◆ **Goal of the exercise**
Exact reproduction of the following data is required.

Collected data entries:
= = = = = = =
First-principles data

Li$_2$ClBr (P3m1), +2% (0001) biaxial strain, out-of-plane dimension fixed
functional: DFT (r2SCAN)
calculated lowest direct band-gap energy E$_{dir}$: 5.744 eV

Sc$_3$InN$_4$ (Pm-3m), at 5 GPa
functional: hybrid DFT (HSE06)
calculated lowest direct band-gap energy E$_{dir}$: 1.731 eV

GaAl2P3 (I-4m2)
= = = = = = =
◆ **The completed task**
First-principles data

Li$_2$ClBr (P3m1), +2% (0001) biaxial strain, out-of-plane dimension fixed
functional: DFT (r2SCAN)
calculated lowest direct band-gap energy E$_{dir}$: 5.744 eV

Sc$_3$InN$_4$ (Pm-3m), at 5 GPa
functional: hybrid DFT (HSE06)
calculated lowest direct band-gap energy E$_{dir}$: 1.731 eV

GaAl2P3 (I-4m2)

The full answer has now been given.